Below are some records. Say how many of their lines include the string "substituting", giving only the number.

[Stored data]
=== Section Start ===

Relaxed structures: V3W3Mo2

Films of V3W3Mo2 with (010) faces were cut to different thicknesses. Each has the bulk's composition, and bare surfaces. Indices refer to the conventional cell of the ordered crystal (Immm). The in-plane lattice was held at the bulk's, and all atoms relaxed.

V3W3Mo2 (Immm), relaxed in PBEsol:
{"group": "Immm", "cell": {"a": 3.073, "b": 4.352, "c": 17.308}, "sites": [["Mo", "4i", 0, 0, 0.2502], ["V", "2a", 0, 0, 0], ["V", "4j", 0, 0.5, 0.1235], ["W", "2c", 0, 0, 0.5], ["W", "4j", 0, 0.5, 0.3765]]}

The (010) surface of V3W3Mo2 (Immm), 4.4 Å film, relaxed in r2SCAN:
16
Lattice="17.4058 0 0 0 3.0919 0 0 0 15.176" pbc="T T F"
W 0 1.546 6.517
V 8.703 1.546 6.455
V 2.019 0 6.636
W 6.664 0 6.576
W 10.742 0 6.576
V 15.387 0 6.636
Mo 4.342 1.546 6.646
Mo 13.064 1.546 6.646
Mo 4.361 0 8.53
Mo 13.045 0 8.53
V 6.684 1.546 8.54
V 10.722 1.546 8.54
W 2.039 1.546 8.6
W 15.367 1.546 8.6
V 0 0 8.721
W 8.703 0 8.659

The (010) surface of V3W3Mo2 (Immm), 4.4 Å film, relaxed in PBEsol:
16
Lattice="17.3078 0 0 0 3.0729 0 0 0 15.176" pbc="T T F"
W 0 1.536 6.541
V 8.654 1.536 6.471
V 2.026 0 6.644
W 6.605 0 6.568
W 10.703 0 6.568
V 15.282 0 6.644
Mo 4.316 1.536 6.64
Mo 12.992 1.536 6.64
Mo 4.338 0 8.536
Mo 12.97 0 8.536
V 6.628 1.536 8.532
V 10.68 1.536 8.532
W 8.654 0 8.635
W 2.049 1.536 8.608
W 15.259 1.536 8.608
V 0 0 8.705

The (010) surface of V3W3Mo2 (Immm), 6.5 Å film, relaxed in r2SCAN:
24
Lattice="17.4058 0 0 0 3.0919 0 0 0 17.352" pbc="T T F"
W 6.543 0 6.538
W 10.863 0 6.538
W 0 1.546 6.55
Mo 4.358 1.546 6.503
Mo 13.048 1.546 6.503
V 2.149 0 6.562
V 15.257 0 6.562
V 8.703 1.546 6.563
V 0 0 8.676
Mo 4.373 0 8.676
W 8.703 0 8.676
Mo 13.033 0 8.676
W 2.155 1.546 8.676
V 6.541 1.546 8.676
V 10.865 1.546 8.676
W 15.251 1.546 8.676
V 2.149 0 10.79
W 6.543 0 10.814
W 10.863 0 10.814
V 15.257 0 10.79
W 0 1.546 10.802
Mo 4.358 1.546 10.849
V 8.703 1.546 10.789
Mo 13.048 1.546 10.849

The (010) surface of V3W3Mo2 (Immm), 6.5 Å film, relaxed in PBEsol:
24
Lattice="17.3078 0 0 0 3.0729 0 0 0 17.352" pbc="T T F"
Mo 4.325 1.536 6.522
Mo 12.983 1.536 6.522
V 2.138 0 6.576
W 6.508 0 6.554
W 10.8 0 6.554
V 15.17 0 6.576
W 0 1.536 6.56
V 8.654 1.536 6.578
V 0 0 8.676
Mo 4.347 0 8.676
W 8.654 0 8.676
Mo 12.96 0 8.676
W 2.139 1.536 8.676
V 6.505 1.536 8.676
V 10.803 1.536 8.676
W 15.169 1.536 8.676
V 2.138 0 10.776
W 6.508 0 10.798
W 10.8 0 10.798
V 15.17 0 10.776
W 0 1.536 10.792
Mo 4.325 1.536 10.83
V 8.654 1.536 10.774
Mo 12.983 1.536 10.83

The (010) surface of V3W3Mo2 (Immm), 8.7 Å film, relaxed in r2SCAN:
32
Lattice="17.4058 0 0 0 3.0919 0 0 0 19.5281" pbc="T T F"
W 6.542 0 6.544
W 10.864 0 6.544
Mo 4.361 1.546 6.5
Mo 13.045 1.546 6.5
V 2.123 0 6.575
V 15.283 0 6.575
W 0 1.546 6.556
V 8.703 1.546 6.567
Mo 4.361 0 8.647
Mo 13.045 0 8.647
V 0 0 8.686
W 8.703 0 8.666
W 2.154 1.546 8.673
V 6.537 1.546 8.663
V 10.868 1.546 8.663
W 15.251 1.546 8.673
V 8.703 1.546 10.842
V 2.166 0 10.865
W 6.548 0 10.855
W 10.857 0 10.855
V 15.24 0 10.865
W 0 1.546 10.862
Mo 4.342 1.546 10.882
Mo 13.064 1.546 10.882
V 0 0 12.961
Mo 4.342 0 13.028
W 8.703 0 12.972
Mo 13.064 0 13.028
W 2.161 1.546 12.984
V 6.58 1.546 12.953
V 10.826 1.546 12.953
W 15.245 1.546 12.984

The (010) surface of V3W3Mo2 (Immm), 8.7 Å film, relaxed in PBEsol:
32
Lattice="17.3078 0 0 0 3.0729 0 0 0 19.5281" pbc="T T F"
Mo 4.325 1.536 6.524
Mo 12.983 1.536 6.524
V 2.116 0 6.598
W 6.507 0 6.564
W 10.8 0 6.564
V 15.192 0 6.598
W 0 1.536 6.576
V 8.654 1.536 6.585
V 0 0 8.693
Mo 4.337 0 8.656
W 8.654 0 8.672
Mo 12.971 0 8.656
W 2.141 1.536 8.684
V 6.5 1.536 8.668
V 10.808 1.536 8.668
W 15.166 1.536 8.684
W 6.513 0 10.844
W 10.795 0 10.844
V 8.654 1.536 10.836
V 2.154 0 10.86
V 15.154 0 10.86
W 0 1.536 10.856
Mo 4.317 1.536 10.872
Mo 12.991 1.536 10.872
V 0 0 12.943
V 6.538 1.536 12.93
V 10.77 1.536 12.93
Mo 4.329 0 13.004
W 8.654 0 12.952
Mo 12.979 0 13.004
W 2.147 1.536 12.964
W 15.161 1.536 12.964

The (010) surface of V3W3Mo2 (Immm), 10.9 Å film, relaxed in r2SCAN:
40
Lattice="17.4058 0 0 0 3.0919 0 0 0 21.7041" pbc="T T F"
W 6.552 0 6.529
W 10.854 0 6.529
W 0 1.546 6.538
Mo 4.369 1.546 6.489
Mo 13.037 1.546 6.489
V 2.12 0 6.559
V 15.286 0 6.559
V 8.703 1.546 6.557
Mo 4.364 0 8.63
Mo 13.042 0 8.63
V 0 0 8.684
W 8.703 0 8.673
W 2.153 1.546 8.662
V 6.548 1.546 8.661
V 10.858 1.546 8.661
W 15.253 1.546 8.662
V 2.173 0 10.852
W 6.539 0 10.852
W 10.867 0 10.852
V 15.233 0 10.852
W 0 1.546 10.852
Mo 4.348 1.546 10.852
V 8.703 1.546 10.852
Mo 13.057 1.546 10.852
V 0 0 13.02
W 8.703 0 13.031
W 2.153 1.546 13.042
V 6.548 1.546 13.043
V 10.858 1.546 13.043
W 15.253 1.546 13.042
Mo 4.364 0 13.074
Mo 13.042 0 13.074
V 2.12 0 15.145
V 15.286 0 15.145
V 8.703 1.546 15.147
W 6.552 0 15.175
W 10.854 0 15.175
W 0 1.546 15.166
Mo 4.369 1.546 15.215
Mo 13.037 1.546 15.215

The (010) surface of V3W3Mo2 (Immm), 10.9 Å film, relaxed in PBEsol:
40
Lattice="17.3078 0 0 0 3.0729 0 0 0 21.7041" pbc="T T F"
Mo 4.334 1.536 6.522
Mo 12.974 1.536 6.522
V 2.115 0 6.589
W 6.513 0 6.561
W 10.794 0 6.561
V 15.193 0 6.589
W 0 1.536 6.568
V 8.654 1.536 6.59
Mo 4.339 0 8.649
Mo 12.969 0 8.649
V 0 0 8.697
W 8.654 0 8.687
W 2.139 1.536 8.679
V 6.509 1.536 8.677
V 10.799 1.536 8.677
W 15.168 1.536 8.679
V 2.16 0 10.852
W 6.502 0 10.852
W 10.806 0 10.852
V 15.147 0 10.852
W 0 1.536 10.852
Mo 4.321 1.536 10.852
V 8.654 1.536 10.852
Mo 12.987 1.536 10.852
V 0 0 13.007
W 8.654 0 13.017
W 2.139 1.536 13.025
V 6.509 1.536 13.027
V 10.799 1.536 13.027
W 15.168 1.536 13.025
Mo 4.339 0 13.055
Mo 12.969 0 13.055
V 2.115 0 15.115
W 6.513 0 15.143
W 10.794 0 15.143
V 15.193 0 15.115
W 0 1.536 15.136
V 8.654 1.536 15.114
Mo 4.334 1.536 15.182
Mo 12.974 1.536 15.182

=== Section End ===
=== Section Start ===

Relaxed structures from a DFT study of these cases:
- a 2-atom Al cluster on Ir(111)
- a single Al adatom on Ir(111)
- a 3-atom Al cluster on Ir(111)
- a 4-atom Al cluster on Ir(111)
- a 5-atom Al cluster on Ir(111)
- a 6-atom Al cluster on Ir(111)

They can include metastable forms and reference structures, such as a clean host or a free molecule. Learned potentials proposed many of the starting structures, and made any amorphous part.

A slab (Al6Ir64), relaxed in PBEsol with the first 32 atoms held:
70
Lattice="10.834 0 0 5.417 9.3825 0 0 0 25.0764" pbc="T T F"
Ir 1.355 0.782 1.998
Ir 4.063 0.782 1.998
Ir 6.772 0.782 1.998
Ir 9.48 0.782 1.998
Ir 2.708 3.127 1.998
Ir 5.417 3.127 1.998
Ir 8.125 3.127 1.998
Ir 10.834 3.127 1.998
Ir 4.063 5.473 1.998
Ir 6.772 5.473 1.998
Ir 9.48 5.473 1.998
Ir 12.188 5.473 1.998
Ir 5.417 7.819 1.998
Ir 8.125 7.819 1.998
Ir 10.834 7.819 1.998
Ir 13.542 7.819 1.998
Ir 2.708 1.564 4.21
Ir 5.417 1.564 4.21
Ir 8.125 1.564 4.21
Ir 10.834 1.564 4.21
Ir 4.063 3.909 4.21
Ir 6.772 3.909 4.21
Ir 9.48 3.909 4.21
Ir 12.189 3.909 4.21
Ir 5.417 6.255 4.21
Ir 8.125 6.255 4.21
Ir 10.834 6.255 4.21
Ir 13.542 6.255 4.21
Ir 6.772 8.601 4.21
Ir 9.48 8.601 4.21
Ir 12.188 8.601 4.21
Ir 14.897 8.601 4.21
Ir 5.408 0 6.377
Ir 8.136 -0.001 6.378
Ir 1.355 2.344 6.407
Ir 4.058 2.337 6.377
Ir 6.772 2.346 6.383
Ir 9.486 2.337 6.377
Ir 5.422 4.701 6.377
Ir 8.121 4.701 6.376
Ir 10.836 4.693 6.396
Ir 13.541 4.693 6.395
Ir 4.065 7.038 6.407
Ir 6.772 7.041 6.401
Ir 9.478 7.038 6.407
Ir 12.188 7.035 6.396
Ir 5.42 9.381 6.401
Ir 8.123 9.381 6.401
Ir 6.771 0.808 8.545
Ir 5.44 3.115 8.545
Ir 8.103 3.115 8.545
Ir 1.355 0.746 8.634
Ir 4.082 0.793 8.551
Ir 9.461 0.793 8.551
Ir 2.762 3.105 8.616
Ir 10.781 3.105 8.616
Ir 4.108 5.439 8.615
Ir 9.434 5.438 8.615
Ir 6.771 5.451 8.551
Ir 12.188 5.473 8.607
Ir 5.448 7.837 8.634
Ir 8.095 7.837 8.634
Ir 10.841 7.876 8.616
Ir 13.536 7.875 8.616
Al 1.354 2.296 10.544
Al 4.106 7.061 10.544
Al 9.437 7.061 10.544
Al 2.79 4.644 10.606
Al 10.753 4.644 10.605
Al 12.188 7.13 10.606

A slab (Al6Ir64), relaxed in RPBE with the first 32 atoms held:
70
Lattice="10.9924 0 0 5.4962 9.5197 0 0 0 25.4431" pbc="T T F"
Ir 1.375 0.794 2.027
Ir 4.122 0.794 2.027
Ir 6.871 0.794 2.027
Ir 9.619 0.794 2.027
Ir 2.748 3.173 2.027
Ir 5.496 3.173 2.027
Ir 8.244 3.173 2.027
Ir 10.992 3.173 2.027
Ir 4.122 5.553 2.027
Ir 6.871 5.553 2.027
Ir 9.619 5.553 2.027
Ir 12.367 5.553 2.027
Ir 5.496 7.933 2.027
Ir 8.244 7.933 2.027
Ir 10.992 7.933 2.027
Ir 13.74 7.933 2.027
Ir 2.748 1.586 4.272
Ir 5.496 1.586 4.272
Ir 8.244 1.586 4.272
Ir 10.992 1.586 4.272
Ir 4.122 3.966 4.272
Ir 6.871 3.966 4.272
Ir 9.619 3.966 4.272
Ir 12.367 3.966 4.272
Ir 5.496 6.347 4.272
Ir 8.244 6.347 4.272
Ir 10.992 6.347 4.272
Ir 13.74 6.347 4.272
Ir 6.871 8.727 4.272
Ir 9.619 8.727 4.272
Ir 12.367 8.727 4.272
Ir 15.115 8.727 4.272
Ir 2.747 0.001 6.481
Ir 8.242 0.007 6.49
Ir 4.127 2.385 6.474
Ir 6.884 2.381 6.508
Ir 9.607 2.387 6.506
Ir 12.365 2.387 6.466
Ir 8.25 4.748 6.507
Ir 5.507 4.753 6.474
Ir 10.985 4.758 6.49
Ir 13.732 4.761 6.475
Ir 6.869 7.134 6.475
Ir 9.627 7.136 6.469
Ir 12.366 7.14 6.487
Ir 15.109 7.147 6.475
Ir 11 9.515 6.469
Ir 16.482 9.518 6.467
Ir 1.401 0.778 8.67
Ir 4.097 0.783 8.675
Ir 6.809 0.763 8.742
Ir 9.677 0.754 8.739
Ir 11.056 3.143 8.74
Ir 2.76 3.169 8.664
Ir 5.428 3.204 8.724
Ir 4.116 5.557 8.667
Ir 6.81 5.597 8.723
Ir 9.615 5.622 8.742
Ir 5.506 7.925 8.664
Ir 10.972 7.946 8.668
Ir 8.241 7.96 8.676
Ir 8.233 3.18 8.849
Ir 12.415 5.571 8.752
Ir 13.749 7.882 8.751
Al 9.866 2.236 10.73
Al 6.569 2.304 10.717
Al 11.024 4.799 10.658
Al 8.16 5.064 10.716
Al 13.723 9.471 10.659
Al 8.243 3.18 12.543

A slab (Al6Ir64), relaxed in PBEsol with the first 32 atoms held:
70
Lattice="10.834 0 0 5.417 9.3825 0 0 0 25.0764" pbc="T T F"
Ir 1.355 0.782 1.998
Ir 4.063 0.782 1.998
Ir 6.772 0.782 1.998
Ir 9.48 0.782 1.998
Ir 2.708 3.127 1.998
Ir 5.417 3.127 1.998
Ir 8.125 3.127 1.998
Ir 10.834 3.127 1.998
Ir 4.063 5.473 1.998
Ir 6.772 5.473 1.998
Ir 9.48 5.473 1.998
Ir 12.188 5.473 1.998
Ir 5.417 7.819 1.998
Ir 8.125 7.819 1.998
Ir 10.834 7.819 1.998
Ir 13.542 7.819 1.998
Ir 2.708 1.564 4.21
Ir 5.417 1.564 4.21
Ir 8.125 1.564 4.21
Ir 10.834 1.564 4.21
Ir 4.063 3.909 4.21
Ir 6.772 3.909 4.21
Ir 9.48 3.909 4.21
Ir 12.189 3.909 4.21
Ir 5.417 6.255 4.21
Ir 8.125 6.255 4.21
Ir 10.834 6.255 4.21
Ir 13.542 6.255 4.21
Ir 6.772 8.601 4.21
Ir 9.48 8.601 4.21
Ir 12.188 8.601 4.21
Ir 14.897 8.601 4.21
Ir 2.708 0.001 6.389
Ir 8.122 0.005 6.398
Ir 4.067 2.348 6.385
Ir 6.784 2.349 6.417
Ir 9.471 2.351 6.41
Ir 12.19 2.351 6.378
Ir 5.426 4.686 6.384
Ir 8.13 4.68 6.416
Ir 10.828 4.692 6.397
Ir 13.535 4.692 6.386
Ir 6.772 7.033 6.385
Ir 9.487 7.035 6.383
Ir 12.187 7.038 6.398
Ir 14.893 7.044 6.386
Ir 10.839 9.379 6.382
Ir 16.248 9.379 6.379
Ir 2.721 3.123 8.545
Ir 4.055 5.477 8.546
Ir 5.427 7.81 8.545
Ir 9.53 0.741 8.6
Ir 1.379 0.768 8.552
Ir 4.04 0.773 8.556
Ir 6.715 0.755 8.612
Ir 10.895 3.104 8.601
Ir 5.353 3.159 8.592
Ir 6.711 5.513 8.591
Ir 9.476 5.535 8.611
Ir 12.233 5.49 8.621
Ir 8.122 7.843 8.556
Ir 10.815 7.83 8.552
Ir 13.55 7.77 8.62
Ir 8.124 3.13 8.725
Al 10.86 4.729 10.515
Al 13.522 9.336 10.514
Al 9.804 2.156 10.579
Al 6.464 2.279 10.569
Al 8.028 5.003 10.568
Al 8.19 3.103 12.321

=== Section End ===
=== Section Start ===

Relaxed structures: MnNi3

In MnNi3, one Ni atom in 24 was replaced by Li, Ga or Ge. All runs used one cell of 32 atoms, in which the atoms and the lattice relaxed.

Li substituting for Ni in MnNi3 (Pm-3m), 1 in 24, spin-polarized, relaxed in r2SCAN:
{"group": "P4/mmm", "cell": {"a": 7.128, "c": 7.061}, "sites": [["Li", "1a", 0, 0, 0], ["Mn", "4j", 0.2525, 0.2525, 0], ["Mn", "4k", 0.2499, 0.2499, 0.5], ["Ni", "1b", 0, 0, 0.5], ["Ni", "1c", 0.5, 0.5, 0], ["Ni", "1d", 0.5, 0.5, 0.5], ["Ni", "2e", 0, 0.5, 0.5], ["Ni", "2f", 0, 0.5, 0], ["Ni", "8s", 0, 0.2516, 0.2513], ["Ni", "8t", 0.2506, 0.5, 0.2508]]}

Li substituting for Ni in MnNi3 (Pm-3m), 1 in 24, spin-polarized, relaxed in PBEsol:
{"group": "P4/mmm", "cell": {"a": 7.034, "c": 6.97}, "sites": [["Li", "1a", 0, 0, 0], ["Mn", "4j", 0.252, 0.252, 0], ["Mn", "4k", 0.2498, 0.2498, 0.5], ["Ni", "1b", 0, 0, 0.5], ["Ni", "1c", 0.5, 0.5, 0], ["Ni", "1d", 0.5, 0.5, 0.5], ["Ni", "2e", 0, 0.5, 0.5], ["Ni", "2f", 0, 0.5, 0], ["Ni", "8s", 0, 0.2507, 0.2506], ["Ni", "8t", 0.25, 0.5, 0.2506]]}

=== Section End ===

### Problem solution:
2